▶ _Instructions to follow_
Print the records again, matching each line exactly.

Stored records:

Simulation summary

When LaGeH (Pnma) is calculated with HSE06, the calculated band gap is 0.0 eV.
We ran DD-r²SCANH with spin-orbit coupling on Y4Al4O11 (P1) and found that its calculated band gap is 3.5 eV.
We ran PBEsol, with HSE06's band energies on ZnTbSbO (P4/nmm) and found that its acoustic phonons' share of the electrons' resistance, to the nearest 5% is 15 %, its momentum relaxation time of electrons is 17 fs, its electron mobility from full matrix elements, along the best axis is 31 cm²/(V s), its size of the Seebeck coefficient with 10¹⁸ electrons per cm³, by that model is 510 μV/K, its electrons' density-of-states mass on HSE06's bands is 1.59 mₑ and its electron mobility in the basal plane, where the crystal is tetragonal, trigonal or hexagonal is 31 cm²/(V s).
We ran HSE06 on In2S3 (R-3c) and found that its least vertical distance from the electrons' band to the next, near its edge, in HSE06, up to 5 eV is 1.74 eV.
We ran r²SCAN with the coupling to phonons on In5RhZr (P4/mmm) and found that its Sommerfeld coefficient γ in r2SCAN, with any correction for spin-orbit coupling is 8.09 mJ/(mol K²).
When AlHg2AgTe4 (I-4) is calculated with r²SCAN, the formation energy is -0.3 eV per atom.
When Cu3K2Ge5O14 (P-1) is calculated with HSE06, on the structure from r²SCAN+U, the electronic permittivity is 3.09.
We ran HSE06 on Sm3AuO6 (P-1) and found that its formation energy is -2.7 eV per atom.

Simulation summary

Formula, Space group, Theory, Result, measured
rhombohedral Sc3CrO6, R-3, vdW-DF3-opt2, cell parameter a 8.765 angstrom; length of lattice vector c 10.193 angstrom, "a = 8.82, c = 10.22 Å"
cubic Ba2ZnWO6, Fm-3m, r²SCAN+D3, cell parameter a 8.100 angstrom, a = 8.118 Å (powder XRD)
monoclinic Ag2MoI4O14, C2/c, BEEF-vdW, cell parameter a 13.075 angstrom; cell length b 6.000 angstrom; length of lattice vector c 17.982 angstrom; crystallographic angle β 98.20 degrees, -
layered LiCoO2, -, BLYP, cell parameter a 2.880 angstrom; length of lattice vector c 14.181 angstrom, "a = 2.816, c = 14.08 Å (powder X-ray diffraction)"
orthorhombic BaFeF4, Cmc21, DFT-LDA, cell parameter a 4.140 angstrom; cell length b 14.442 angstrom; length of lattice vector c 5.637 angstrom, a = 4.24 Å (on the paper's own axes)
orthorhombic ZnAs, -, RPBE, cell parameter a 5.816 angstrom; cell length b 7.408 angstrom; length of lattice vector c 7.735 angstrom, "a = 5.679, b = 7.277, c = 7.559 Å (powder, X-ray diffraction, on the paper's own axes)"
Cd12Ge17B8O58, P-4, PBE+D3, cell parameter a 15.052 angstrom; length of lattice vector c 4.741 angstrom, "a = 14.928, c = 4.697 Å (293 K, diffraction)"
Cs2Ag2TiS4, P42/mcm, optB86b-vdW, cell parameter a 5.993 angstrom; length of lattice vector c 13.596 angstrom, "a = 6.024, c = 13.566 Å (153 K, X-ray diffraction)"
K2NiF4-type Sr2TiO4, -, DFT (PBE), cell parameter a 3.920 angstrom; length of lattice vector c 12.653 angstrom, "a = 3.884, c = 12.6 Å (K2MgF4 type)"
hexagonal Fe2(SeO3)3, P63/m, BEEF-vdW, cell parameter a 8.139 angstrom; length of lattice vector c 7.548 angstrom, "a = 7.872, c = 7.326 Å (single crystal, single-crystal X-ray diffraction)"
tetragonal BaMn2P2, I4/mmm, r²SCAN+D3, cell parameter a 4.010 angstrom; length of lattice vector c 12.969 angstrom, "a = 4.037, c = 13.061 Å"
parascandolaite (KMgF3), -, vdW-DF2, cell parameter a 4.059 angstrom, a = 4.01 Å (E2_1 (perovskite type))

DFT results

| Crystal | Symmetry | Theory | Result |
|---|---|---|---|
| ZnY2Ge2 | P4/mbm | GGA-PBEsol | mean linear thermal expansion coefficient at room temperature (full QHA, PBEsol) 16.4 ppm/K; proportion of the expansion from γ > 0 modes offset by γ < 0 modes at room temperature in PBEsol 0.0 %; mismatch of mean α_L(300 K) with 21 × 10⁻⁶ K⁻¹ (DFT-PBEsol) 6.1 ppm/K |
| H3F6N | R-3 | r2SCAN+D4 | mass density 1.86 g cm⁻³; energy above the lowest-energy combination of other phases 16 meV/atom |
| ScZn2NaO4 | R3m | HSE | V/N 11.8 Å³ per atom |
| silver monoxide (AgO) | P4_2/mmc | r2SCAN, for the best-conducting or the mean polarisation | first plasmon energy E_p (best-conducting or mean polarisation) 1.63 eV |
First-principles data

crystal & space group & system & method & result \\
\hline
Mg$_{2}$Hg$_{2}$Zn$_{3}$CuS$_{8}$ & No. 6 & lattice parameters set to Mg$_{2}$Hg$_{2}$Zn$_{3}$CdS$_{8}$ values & DFT (PBEsol) & density of states within about 0.4 eV of the Fermi level 0.309 states/eV per atom \\
FeZn$_{6}$ & No. 225 & opposite spins on successive (111) layers & DFT (r2SCAN) & density of states within about 0.4 eV of the Fermi level 0.359 states/eV per atom; largest spin moment on one atom 2.306 μB; energy relative to the ferromagnetic start 54.83 meV per Fe atom \\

▶ _Task answer_
Simulation summary

When LaGeH (Pnma) is calculated with HSE06, the calculated band gap is 0.0 eV.
We ran DD-r²SCANH with spin-orbit coupling on Y4Al4O11 (P1) and found that its calculated band gap is 3.5 eV.
We ran PBEsol, with HSE06's band energies on ZnTbSbO (P4/nmm) and found that its acoustic phonons' share of the electrons' resistance, to the nearest 5% is 15 %, its momentum relaxation time of electrons is 17 fs, its electron mobility from full matrix elements, along the best axis is 31 cm²/(V s), its size of the Seebeck coefficient with 10¹⁸ electrons per cm³, by that model is 510 μV/K, its electrons' density-of-states mass on HSE06's bands is 1.59 mₑ and its electron mobility in the basal plane, where the crystal is tetragonal, trigonal or hexagonal is 31 cm²/(V s).
We ran HSE06 on In2S3 (R-3c) and found that its least vertical distance from the electrons' band to the next, near its edge, in HSE06, up to 5 eV is 1.74 eV.
We ran r²SCAN with the coupling to phonons on In5RhZr (P4/mmm) and found that its Sommerfeld coefficient γ in r2SCAN, with any correction for spin-orbit coupling is 8.09 mJ/(mol K²).
When AlHg2AgTe4 (I-4) is calculated with r²SCAN, the formation energy is -0.3 eV per atom.
When Cu3K2Ge5O14 (P-1) is calculated with HSE06, on the structure from r²SCAN+U, the electronic permittivity is 3.09.
We ran HSE06 on Sm3AuO6 (P-1) and found that its formation energy is -2.7 eV per atom.

Simulation summary

Formula, Space group, Theory, Result, measured
rhombohedral Sc3CrO6, R-3, vdW-DF3-opt2, cell parameter a 8.765 angstrom; length of lattice vector c 10.193 angstrom, "a = 8.82, c = 10.22 Å"
cubic Ba2ZnWO6, Fm-3m, r²SCAN+D3, cell parameter a 8.100 angstrom, a = 8.118 Å (powder XRD)
monoclinic Ag2MoI4O14, C2/c, BEEF-vdW, cell parameter a 13.075 angstrom; cell length b 6.000 angstrom; length of lattice vector c 17.982 angstrom; crystallographic angle β 98.20 degrees, -
layered LiCoO2, -, BLYP, cell parameter a 2.880 angstrom; length of lattice vector c 14.181 angstrom, "a = 2.816, c = 14.08 Å (powder X-ray diffraction)"
orthorhombic BaFeF4, Cmc21, DFT-LDA, cell parameter a 4.140 angstrom; cell length b 14.442 angstrom; length of lattice vector c 5.637 angstrom, a = 4.24 Å (on the paper's own axes)
orthorhombic ZnAs, -, RPBE, cell parameter a 5.816 angstrom; cell length b 7.408 angstrom; length of lattice vector c 7.735 angstrom, "a = 5.679, b = 7.277, c = 7.559 Å (powder, X-ray diffraction, on the paper's own axes)"
Cd12Ge17B8O58, P-4, PBE+D3, cell parameter a 15.052 angstrom; length of lattice vector c 4.741 angstrom, "a = 14.928, c = 4.697 Å (293 K, diffraction)"
Cs2Ag2TiS4, P42/mcm, optB86b-vdW, cell parameter a 5.993 angstrom; length of lattice vector c 13.596 angstrom, "a = 6.024, c = 13.566 Å (153 K, X-ray diffraction)"
K2NiF4-type Sr2TiO4, -, DFT (PBE), cell parameter a 3.920 angstrom; length of lattice vector c 12.653 angstrom, "a = 3.884, c = 12.6 Å (K2MgF4 type)"
hexagonal Fe2(SeO3)3, P63/m, BEEF-vdW, cell parameter a 8.139 angstrom; length of lattice vector c 7.548 angstrom, "a = 7.872, c = 7.326 Å (single crystal, single-crystal X-ray diffraction)"
tetragonal BaMn2P2, I4/mmm, r²SCAN+D3, cell parameter a 4.010 angstrom; length of lattice vector c 12.969 angstrom, "a = 4.037, c = 13.061 Å"
parascandolaite (KMgF3), -, vdW-DF2, cell parameter a 4.059 angstrom, a = 4.01 Å (E2_1 (perovskite type))

DFT results

| Crystal | Symmetry | Theory | Result |
|---|---|---|---|
| ZnY2Ge2 | P4/mbm | GGA-PBEsol | mean linear thermal expansion coefficient at room temperature (full QHA, PBEsol) 16.4 ppm/K; proportion of the expansion from γ > 0 modes offset by γ < 0 modes at room temperature in PBEsol 0.0 %; mismatch of mean α_L(300 K) with 21 × 10⁻⁶ K⁻¹ (DFT-PBEsol) 6.1 ppm/K |
| H3F6N | R-3 | r2SCAN+D4 | mass density 1.86 g cm⁻³; energy above the lowest-energy combination of other phases 16 meV/atom |
| ScZn2NaO4 | R3m | HSE | V/N 11.8 Å³ per atom |
| silver monoxide (AgO) | P4_2/mmc | r2SCAN, for the best-conducting or the mean polarisation | first plasmon energy E_p (best-conducting or mean polarisation) 1.63 eV |
First-principles data

crystal & space group & system & method & result \\
\hline
Mg$_{2}$Hg$_{2}$Zn$_{3}$CuS$_{8}$ & No. 6 & lattice parameters set to Mg$_{2}$Hg$_{2}$Zn$_{3}$CdS$_{8}$ values & DFT (PBEsol) & density of states within about 0.4 eV of the Fermi level 0.309 states/eV per atom \\
FeZn$_{6}$ & No. 225 & opposite spins on successive (111) layers & DFT (r2SCAN) & density of states within about 0.4 eV of the Fermi level 0.359 states/eV per atom; largest spin moment on one atom 2.306 μB; energy relative to the ferromagnetic start 54.83 meV per Fe atom \\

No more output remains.